Exercises |
1 – List, in order of appearance, every word or number containing at least one digit in the article on Knights Landing near memory.
2 – According to the article on Knights Landing near memory, which memory is the far memory in the system?

Passage shown |
<<<<

Site icon The Next Platform

Thoughts And Conjecture On Knights Landing Near Memory

The new Intel “Knights Landing” processor’s topology includes what it calls near memory, an up to 16 GB block of on-package memory accessible faster and with higher bandwidth than traditional main memory. Near memory is distinct from the up to 384 GB of main memory supported on the Knights Landing chip. This new memory architecture presents some interesting options for applications running on high performance systems.

The processor and memory topology of Knights Landing can be seen in the following figure. The MCDRAM is near memory and DDR4 is the far memory in the system.

But what is this near memory really, and how/when would an application want to use it? Intel does not yet provide a lot of information, but here is a block diagram to show what the Knights Landing architecture looks like:

And here is what we do and do not seem to know:

Simply because MCDRAM can exist as an L3 cache, an MCDRAM access would need to be considerably faster than a similar access from the DDR memory. At this writing, Intel has only published the likely associated bus bandwidths; we do not know the latencies. So, for now, we guess. So let’s say the relative difference is a factor of 4X. (Again, this is only a guesstimate, intended only to provide you with a mental model.)

>>>>

Data below |
<<<<

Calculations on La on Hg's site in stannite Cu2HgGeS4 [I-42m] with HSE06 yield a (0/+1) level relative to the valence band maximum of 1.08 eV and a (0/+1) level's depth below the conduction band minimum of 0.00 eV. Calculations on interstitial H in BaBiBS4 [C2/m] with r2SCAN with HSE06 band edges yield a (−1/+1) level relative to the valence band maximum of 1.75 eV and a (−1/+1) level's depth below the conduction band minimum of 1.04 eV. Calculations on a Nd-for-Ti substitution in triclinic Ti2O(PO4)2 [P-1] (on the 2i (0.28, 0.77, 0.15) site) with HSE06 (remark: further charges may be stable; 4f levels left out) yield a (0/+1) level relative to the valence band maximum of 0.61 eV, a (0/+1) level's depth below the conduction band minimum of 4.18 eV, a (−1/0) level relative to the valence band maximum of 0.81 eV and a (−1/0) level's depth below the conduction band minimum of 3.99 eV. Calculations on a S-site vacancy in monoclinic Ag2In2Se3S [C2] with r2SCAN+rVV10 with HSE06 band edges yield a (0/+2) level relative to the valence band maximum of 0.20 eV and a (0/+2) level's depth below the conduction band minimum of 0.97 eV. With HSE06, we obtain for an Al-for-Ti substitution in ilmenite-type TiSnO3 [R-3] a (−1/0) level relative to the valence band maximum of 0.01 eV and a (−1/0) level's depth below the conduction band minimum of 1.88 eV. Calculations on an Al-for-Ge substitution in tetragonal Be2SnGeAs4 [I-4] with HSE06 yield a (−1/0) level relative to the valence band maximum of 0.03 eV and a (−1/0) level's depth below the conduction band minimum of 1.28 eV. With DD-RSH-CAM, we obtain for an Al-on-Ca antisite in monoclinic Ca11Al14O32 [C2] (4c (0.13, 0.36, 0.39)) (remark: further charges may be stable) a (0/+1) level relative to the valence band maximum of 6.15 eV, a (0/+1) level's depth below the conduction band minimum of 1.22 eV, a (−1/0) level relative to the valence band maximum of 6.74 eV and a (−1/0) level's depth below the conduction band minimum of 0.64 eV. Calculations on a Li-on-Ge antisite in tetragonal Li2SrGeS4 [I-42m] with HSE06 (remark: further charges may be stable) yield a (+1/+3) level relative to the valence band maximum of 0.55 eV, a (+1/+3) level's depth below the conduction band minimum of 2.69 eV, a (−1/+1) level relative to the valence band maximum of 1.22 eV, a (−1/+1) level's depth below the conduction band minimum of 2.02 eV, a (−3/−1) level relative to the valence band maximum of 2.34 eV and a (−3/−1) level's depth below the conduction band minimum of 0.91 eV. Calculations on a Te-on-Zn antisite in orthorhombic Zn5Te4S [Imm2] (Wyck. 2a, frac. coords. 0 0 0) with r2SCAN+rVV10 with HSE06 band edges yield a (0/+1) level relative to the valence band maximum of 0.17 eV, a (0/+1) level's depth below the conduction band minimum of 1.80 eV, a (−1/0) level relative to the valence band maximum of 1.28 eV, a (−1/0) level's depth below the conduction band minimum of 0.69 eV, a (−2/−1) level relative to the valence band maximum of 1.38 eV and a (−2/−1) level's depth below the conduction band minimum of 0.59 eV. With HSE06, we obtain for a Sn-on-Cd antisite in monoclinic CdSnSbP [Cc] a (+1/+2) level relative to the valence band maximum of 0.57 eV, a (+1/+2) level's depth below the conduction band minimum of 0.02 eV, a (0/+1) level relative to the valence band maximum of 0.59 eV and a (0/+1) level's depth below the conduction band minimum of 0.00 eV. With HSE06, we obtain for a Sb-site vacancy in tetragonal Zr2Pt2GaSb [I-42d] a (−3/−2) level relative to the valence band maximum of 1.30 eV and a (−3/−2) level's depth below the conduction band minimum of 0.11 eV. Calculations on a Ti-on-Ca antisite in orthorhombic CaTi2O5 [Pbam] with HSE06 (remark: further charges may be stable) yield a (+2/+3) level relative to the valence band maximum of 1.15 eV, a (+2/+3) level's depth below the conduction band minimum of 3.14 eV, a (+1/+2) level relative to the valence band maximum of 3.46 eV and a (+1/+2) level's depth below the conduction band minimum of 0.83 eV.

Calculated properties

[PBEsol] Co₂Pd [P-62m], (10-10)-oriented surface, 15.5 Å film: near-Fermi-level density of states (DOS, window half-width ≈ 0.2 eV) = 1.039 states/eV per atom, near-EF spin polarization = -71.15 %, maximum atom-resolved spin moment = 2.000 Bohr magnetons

>>>>

Task solutions |
1 – 16, 384, DDR4, L3, 4X

2 – DDR4 is the far memory in the system.